Thursday, March 13, 2008

Perfection Is in the Eye of the Beholder

It's off the needles. In fact, I cast off yesterday. It's not blocked, and the ends aren't sewn in (frog a few times and the glamour of weaving in as you go wears off), but it's knit.

It's also big, definitely big. I took one look at the finished sweater and started planning to rip out the ribbing and hem it instead. He's gotten tall, but not that tall. He hasn't broadened out yet, either. In other words, he's still shaped like a plank, all vertical. This, I think, contributed to the whole sleeves knit for someone whose knuckles drag on the floor issue. As it is now, the width that will eventually be taken up through the shoulders effectively adds to the extra length knitted into the sleeve.

Details, statistics, observations, whatever:

Pattern: Seamless Shirt-yoke Sweater by way of the Seamless Yoke Sweater, through the Saddle Shoulder and Hybrid Sweaters from Knitting Without Tears and Knitting Workshop.

Yarn: Cascade 220, The Heathers in 9411, Olympic Rain Forest.

Needles: Size US8/5mm Addi Turbos, 16"/40 cm, 24" /60 cm (which were a mistake and were replaced with) 32" /80 cm lengths.

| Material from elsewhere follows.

0.02, 11.45], [-6.45, 1.55, 11.39], [-6.46, 3.04, 13.57], [-8.61, 4.57, 13.57], [-4.3, 6.09, 15.72], [-6.46, 1.52, 15.72], [-6.46, 3.04, 17.87], [-4.3, 4.57, 17.87], [-8.61, 0.0, 20.02], [-6.46, 1.52, 20.02], [-6.46, 3.04, 22.18], [-8.61, 4.57, 22.18], [-8.61, 6.02, 24.37], [-6.47, 1.46, 24.25], [-6.46, 3.06, 26.29], [-8.65, 4.46, 26.52], [-8.75, 5.65, 28.9], [-6.75, 1.33, 28.27], [-4.3, 0.43, 7.6], [-2.15, 1.72, 6.86], [-2.14, 3.03, 9.17], [-4.3, 4.55, 9.3], [-4.3, 0.02, 11.45], [-2.15, 1.55, 11.39], [-2.15, 3.04, 13.57], [-4.3, 4.57, 13.57], [-0.0, 6.09, 15.72], [-2.15, 1.52, 15.72], [-2.15, 3.04, 17.87], [-0.0, 4.57, 17.87], [-4.3, 0.0, 20.02], [-2.15, 1.52, 20.02], [-2.15, 3.04, 22.18], [-4.3, 4.57, 22.18], [-4.29, 0.02, 24.33], [-2.16, 1.58, 24.36], [-2.16, 3.22, 26.44], [-4.36, 4.63, 26.55], [-4.84, 5.64, 28.96], [-2.16, 1.58, 28.44], [-17.22, 0.43, 7.6], [-15.06, 1.72, 6.86], [-15.06, 3.03, 9.17], [-17.21, 4.55, 9.3], [-17.22, 0.02, 11.45], [-15.06, 1.55, 11.39], [-15.07, 3.04, 13.57], [0.0, 4.57, 13.57], [-12.91, 6.09, 15.72], [-15.07, 1.52, 15.72], [-15.07, 3.04, 17.87], [-12.91, 4.57, 17.87], [0.0, 0.0, 20.02], [-15.07, 1.52, 20.02], [-15.07, 3.04, 22.18], [0.0, 4.57, 22.18], [-0.03, 0.02, 24.33], [-15.06, 1.46, 24.25], [-15.07, 3.06, 26.29], [-17.17, 4.63, 26.55], [-16.69, 5.64, 28.96], [-14.79, 1.34, 28.27], [-5.6, 1.53, 43.54], [-7.32, 0.15, 42.66], [-5.6, 3.74, 42.54], [-7.32, 2.4, 41.65], [-5.6, 5.49, 40.88], [-7.32, 0.82, 39.78], [-5.6, 3.19, 39.68], [-7.32, 4.61, 38.79], [-5.6, 1.52, 37.94], [-7.32, 0.13, 36.96], [-5.6, 3.84, 36.88], [-7.32, 2.44, 35.9], [-5.64, 5.45, 35.07], [-7.34, 0.79, 34.14], [-5.64, 3.16, 33.99], [-7.32, 4.57, 33.0], [-5.59, 1.59, 32.15], [-7.29, 0.16, 31.31], [-5.31, 3.81, 31.01], [-7.12, 2.49, 30.24], [-9.05, 1.53, 43.54], [-10.77, 0.15, 42.66], [-9.04, 3.74, 42.54], [-10.77, 2.4, 41.65], [-9.04, 5.49, 40.88], [-10.77, 0.82, 39.78], [-9.04, 3.19, 39.68], [-10.77, 4.61, 38.79], [-9.04, 1.52, 37.94], [-10.76, 0.13, 36.96], [-9.04, 3.84, 36.88], [-10.76, 2.44, 35.9], [-9.06, 5.44, 35.05], [-10.77, 0.79, 34.14], [-9.06, 3.16, 33.95], [-10.77, 4.57, 32.98], [-9.03, 1.58, 32.1], [-10.76, 0.15, 31.29], [-8.94, 3.85, 31.02], [-10.77, 2.52, 30.25], [-12.49, 1.53, 43.54], [-14.21, 0.15, 42.66], [-12.49, 3.74, 42.54], [-14.21, 2.4, 41.65], [-12.49, 5.49, 40.88], [-14.21, 0.82, 39.78], [-12.49, 3.19, 39.68], [-14.21, 4.61, 38.79], [-12.48, 1.52, 37.94], [-14.2, 0.13, 36.96], [-12.48, 3.84, 36.88], [-14.21, 2.44, 35.9], [-12.48, 5.44, 35.05], [-14.2, 0.79, 34.14], [-12.48, 3.16, 33.95], [-14.21, 4.57, 33.0], [-12.5, 1.58, 32.1], [-14.23, 0.16, 31.31], [-12.59, 3.85, 31.02], [-14.41, 2.49, 30.24], [-15.93, 1.53, 43.54], [-0.44, 0.15, 42.66], [-15.93, 3.74, 42.54], [-0.43, 2.4, 41.65], [-15.93, 5.49, 40.88], [-0.44, 0.82, 39.78], [-15.93, 3.19, 39.68], [-0.43, 4.61, 38.79], [-15.93, 1.52, 37.94], [-0.43, 0.13, 36.96], [-15.93, 3.84, 36.88], [-0.43, 2.44, 35.9], [-15.89, 5.45, 35.07], [-0.42, 0.77, 34.17], [-15.9, 3.16, 33.99], [-0.44, 4.56, 33.1], [-15.94, 1.59, 32.15], [-0.45, 0.19, 31.38], [-16.21, 3.81, 31.01], [-0.72, 2.33, 30.23], [-2.16, 1.53, 43.54], [-3.88, 0.15, 42.66], [-2.16, 3.74, 42.54], [-3.88, 2.4, 41.65], [-2.15, 5.49, 40.88], [-3.88, 0.82, 39.78], [-2.16, 3.19, 39.68], [-3.88, 4.61, 38.79], [-2.15, 1.52, 37.94], [-3.87, 0.13, 36.96], [-2.15, 3.84, 36.88], [-3.87, 2.44, 35.9], [-2.16, 5.47, 35.11], [-3.9, 0.77, 34.17], [-2.16, 3.14, 34.17], [-3.88, 4.56, 33.11], [-2.16, 1.56, 32.31], [-3.86, 0.19, 31.38], [-2.16, 3.87, 31.42], [-3.59, 2.33, 30.23]], "relaxed_positions_A": [[-12.91, 0.43, 7.6], [-10.76, 1.72, 6.86], [-10.75, 3.03, 9.17], [-12.91, 4.55, 9.3], [-12.91, 0.02, 11.45], [-10.76, 1.55, 11.39], [-10.76, 3.04, 13.57], [-12.91, 4.57, 13.57], [-8.61, 6.09, 15.72], [-10.76, 1.52, 15.72], [-10.76, 3.04, 17.87], [-8.61, 4.57, 17.87], [-12.91, 0.0, 20.02], [-10.76, 1.52, 20.02], [-10.76, 3.04, 22.18], [-12.91, 4.57, 22.18], [-12.92, 6.01, 24.39], [-10.76, 1.41, 24.23], [-10.76, 2.94, 26.31], [-12.88, 4.45, 26.53], [-12.82, 5.62, 28.95], [-10.77, 1.18, 28.36], [-8.61, 0.43, 7.6], [-6.45, 1.72, 6.86], [-6.45, 3.03, 9.17], [-8.6, 4.55, 9.3], [-8.61, 0.02, 11.45], [-6.45, 1.55, 11.39], [-6.46, 3.04, 13.57], [-8.61, 4.57, 13.57], [-4.3, 6.09, 15.72], [-6.46, 1.52, 15.72], [-6.46, 3.04, 17.87], [-4.3, 4.57, 17.87], [-8.61, 0.0, 20.02], [-6.46, 1.52, 20.02], [-6.46, 3.04, 22.18], [-8.61, 4.57, 22.18], [-8.61, 6.01, 24.39], [-6.47, 1.47, 24.24], [-6.43, 3.05, 26.31], [-8.64, 4.45, 26.53], [-8.72, 5.62, 28.95], [-6.76, 1.3, 28.25], [-4.3, 0.43, 7.6], [-2.15, 1.72, 6.86], [-2.14, 3.03, 9.17], [-4.3, 4.55, 9.3], [-4.3, 0.02, 11.45], [-2.15, 1.55, 11.39], [-2.15, 3.04, 13.57], [-4.3, 4.57, 13.57], [0.0, 6.09, 15.72], [-2.15, 1.52, 15.72], [-2.15, 3.04, 17.87], [0.0, 4.57, 17.87], [-4.3, 0.0, 20.02], [-2.15, 1.52, 20.02], [-2.15, 3.04, 22.18], [-4.3, 4.57, 22.18], [-4.28, 0.04, 24.34], [-2.15, 1.6, 24.37], [-2.15, 3.24, 26.48], [-4.36, 4.67, 26.57], [-4.86, 5.63, 29.02], [-2.15, 1.55, 28.44], [-17.22, 0.43, 7.6], [-15.06, 1.72, 6.86], [-15.06, 3.03, 9.17], [-17.21, 4.55, 9.3], [-17.22, 0.02, 11.45], [-15.06, 1.55, 11.39], [-15.07, 3.04, 13.57], [0.0, 4.57, 13.57], [-12.91, 6.09, 15.72], [-15.07, 1.52, 15.72], [-15.07, 3.04, 17.87], [-12.91, 4.57, 17.87], [0.0, 0.0, 20.02], [-15.07, 1.52, 20.02], [-15.07, 3.04, 22.18], [0.0, 4.57, 22.18], [-0.03, 0.04, 24.34], [-15.05, 1.47, 24.24], [-15.1, 3.05, 26.31], [-17.17, 4.67, 26.57], [-16.67, 5.63, 29.02], [-14.77, 1.31, 28.25], [-5.61, 1.54, 43.54], [-7.33, 0.15, 42.66], [-5.61, 3.74, 42.54], [-7.33, 2.41, 41.66], [-5.6, 5.5, 40.88], [-7.33, 0.83, 39.78], [-5.6, 3.2, 39.68], [-7.33, 4.62, 38.79], [-5.6, 1.53, 37.94], [-7.32, 0.13, 36.96], [-5.6, 3.84, 36.88], [-7.32, 2.45, 35.9], [-5.63, 5.45, 35.08], [-7.34, 0.77, 34.18], [-5.6, 3.14, 34.01], [-7.28, 4.54, 33.0], [-5.6, 1.56, 32.18], [-7.34, 0.17, 31.37], [-5.38, 3.81, 31.05], [-7.15, 2.46, 30.23], [-9.05, 1.54, 43.54], [-10.77, 0.15, 42.66], [-9.05, 3.74, 42.54], [-10.77, 2.41, 41.66], [-9.05, 5.5, 40.88], [-10.77, 0.83, 39.78], [-9.05, 3.2, 39.68], [-10.77, 4.62, 38.79], [-9.04, 1.53, 37.94], [-10.76, 0.13, 36.96], [-9.04, 3.84, 36.88], [-10.77, 2.45, 35.9], [-9.06, 5.45, 35.07], [-10.77, 0.8, 34.16], [-9.03, 3.16, 33.99], [-10.77, 4.55, 33.0], [-9.05, 1.56, 32.15], [-10.76, 0.15, 31.31], [-8.97, 3.81, 31.06], [-10.76, 2.52, 30.24], [-12.49, 1.54, 43.54], [-14.21, 0.15, 42.66], [-12.49, 3.74, 42.54], [-14.21, 2.41, 41.66], [-12.49, 5.5, 40.88], [-14.21, 0.83, 39.78], [-12.49, 3.2, 39.68], [-14.21, 4.62, 38.79], [-12.49, 1.53, 37.94], [-14.21, 0.13, 36.96], [-12.49, 3.84, 36.88], [-14.21, 2.45, 35.9], [-12.47, 5.45, 35.07], [-14.19, 0.77, 34.18], [-12.5, 3.16, 33.99], [-14.25, 4.54, 33.0], [-12.48, 1.56, 32.15], [-14.19, 0.18, 31.37], [-12.56, 3.81, 31.06], [-14.38, 2.46, 30.23], [-15.94, 1.54, 43.54], [-0.44, 0.15, 42.66], [-15.94, 3.74, 42.54], [-0.44, 2.41, 41.66], [-15.93, 5.5, 40.88], [-0.44, 0.83, 39.78], [-15.94, 3.2, 39.68], [-0.44, 4.62, 38.79], [-15.93, 1.53, 37.94], [-0.43, 0.13, 36.96], [-15.93, 3.84, 36.88], [-0.43, 2.45, 35.9], [-15.91, 5.45, 35.08], [-0.42, 0.76, 34.19], [-15.93, 3.14, 34.01], [-0.46, 4.55, 33.08], [-15.93, 1.56, 32.17], [-0.46, 0.21, 31.4], [-16.15, 3.81, 31.06], [-0.68, 2.35, 30.2], [-2.16, 1.54, 43.54], [-3.88, 0.15, 42.66], [-2.16, 3.74, 42.54], [-3.88, 2.41, 41.66], [-2.16, 5.5, 40.88], [-3.88, 0.83, 39.78], [-2.16, 3.2, 39.68], [-3.88, 4.62, 38.79], [-2.16, 1.53, 37.94], [-3.88, 0.13, 36.96], [-2.16, 3.84, 36.88], [-3.88, 2.45, 35.9], [-2.16, 5.47, 35.11], [-3.89, 0.76, 34.19], [-2.16, 3.13, 34.18], [-3.86, 4.55, 33.08], [-2.16, 1.58, 32.31], [-3.85, 0.21, 31.4], [-2.16, 3.85, 31.37], [-3.63, 2.35, 30.19]], "largest_force_eV_per_A": 0.027}, "notes_on_the_results": {"warnings": ["r²SCAN all but closes InAs's gap, so its edges are less sure.", "The Fermi level has reached r²SCAN's own conduction band, whose carriers hold it back, so the barriers are less sure. The edges are read just behind the relaxed atoms.", "A negative barrier's size isn't reliable, since the edges were corrected after the charge had settled, and the k-mesh misses the band's extremum. It means that there is little or no barrier, and that the other is about the gap."]}, "run_times": ["structure search with the learned potential PET-MAD and D3 (188 atoms): 280 s on 16 vCPUs (AMD EPYC).", "r²SCAN+rVV10 potentials and edges of a bulk crystal in our DFT code (2 atoms): 4 s on 16 vCPUs (AMD EPYC).", "HSE06 band edges of a bulk crystal in our DFT code (2 atoms): 6 s on 16 vCPUs (AMD EPYC).", "r²SCAN+rVV10 relaxation of a slab in our DFT code, 3 runs (88 to 188 atoms): 240 to 952 s each on 16 vCPUs (AMD EPYC, Intel Xeon).", "r²SCAN+rVV10 single point of a slab in our DFT code (188 atoms): 330 s on 60 vCPUs (Intel Xeon).", "r²SCAN+rVV10 single point of a slab in our DFT code, 2 runs (88 to 100 atoms): 158 to 163 s each on 16 vCPUs (AMD EPYC)."]}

Gauge, 4.75 stitches/6 rows per inch.

Elizabeth says to knit the sweater on 24" circulars. Between the extra stitches and my odd knitting style, I popped stitches off the tip of my left needle like a bagel pops poppy seeds. After about the third or fourth time of not catching this until 3 or 4 rows after the fact (No, I don't know how I missed it, I just did. Idiot knitter, remember?), I switched to the longer needles. I love my crochet hooks, but don't want them as constant companions when I'm knitting.

Grafting is way easier off the needles.

I'm delighted with whatever combination of chance and careful planning led to the saddle decreases merging so perfectly with the neck ribbing.

I had no idea before that if you slip two stitches knitwise as a unit, you get a different looking decrease than if you slip them one by one before you knit the next stitch and pass the slipped stitches over, but you do. Treating them as a single stitch meant all the decreases formed this lovely chain from the double decreases at the front and back yoke through the single decreases along the saddles and shirt yoke.

Knitting Workshop is right, the Cast-On Cast Off is incredibly stretchy, works wonderfully well with ribbing and is just like doing outline stitch. Plus, all the edges match, and I'm kind of persnickety about that.

One of the advantages of being a research-oriented person (which is what I call all the compulsive back-and-forthing from book to DVD to book to website back to book, etc., ad infinitum, I do when I'm learning a new pattern), is that going back to original documents sometimes gets you a seeming random, unimportant bit of information that you find you're glad to have at a later point in the project. On the Knitting Workshop DVD, Elizabeth let drop the value of a Ktbl,P ribbing. This is the ribbing the designer used for the Victoria Fingerless Mitts, and, while I obediently followed the pattern, I wondered what the point was. According to Elizabeth, it will keep its elasticity better than regular K1P1 ribbing. I wish I had known that at the start. I would have used it for the cuffs as well as the neck and bottom borders.

I asked John to do a final size check. He didn't take it off until he went to bed, hence its current unblocked, loose-end state. He likes it long. No, he doesn't want me to change the ribbing. It's exactly how he imagined it. I call that a perfect fit.